- **SOURCE EXTRACT**
Gin Rummy MDP

A reinforcement learning model for Gin Rummy, trained via PPO self-play in pure JAX.

R42 is the latest checkpoint: a 4.58M parameter SimBa residual network trained for 1.4 billion environment steps against a mixed curriculum of opponents. The checkpoint is an 18 MB pickle file that runs on CPU with no GPU required.

Play it live: https://sleeping-frames-coalition-justin.trycloudflare.com

Source code: github.com/GoodStartLabs/gin-rummy-mdp (not required to use the model)

Quick Start (Python)
Card Encoding
Action Space
Game Flow
Observation Vector (342 dimensions)
Network Architecture
Checkpoint Format
Inference Step by Step
Legal Action Rules
Scoring Rules
PyTorch Reference Implementation
Available Checkpoints
Training Details

1. Quick Start (Python)

pip install jax flax huggingface_hub

from huggingface_hub import hf_hub_download
import pickle, jax.numpy as jnp

# Download the R42 final checkpoint (1.4B steps)
path = hf_hub_download(
    repo_id="GoodStartLabs/gin-rummy-mdp",
    filename="checkpoints/r42/stage1_final.pkl",
    repo_type="model",
)

# Load parameters
with open(path, "rb") as f:
    params = pickle.load(f)
p = params.get("params", params)

# p is a dict of weight arrays — see "Checkpoint Format" below
print(sorted(p.keys()))

- **PROBLEM STATEMENT**
According to the Gin Rummy MDP page, for how many environment steps was the R42 checkpoint trained?

- **PROVIDED MATERIAL**
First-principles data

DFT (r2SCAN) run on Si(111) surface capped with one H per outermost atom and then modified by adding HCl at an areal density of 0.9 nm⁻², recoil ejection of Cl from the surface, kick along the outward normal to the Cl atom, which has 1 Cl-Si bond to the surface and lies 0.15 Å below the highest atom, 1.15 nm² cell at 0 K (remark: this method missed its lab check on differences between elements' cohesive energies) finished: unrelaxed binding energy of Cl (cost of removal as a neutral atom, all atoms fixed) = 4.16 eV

- **EXERCISE RESULT**
1.4 billion environment steps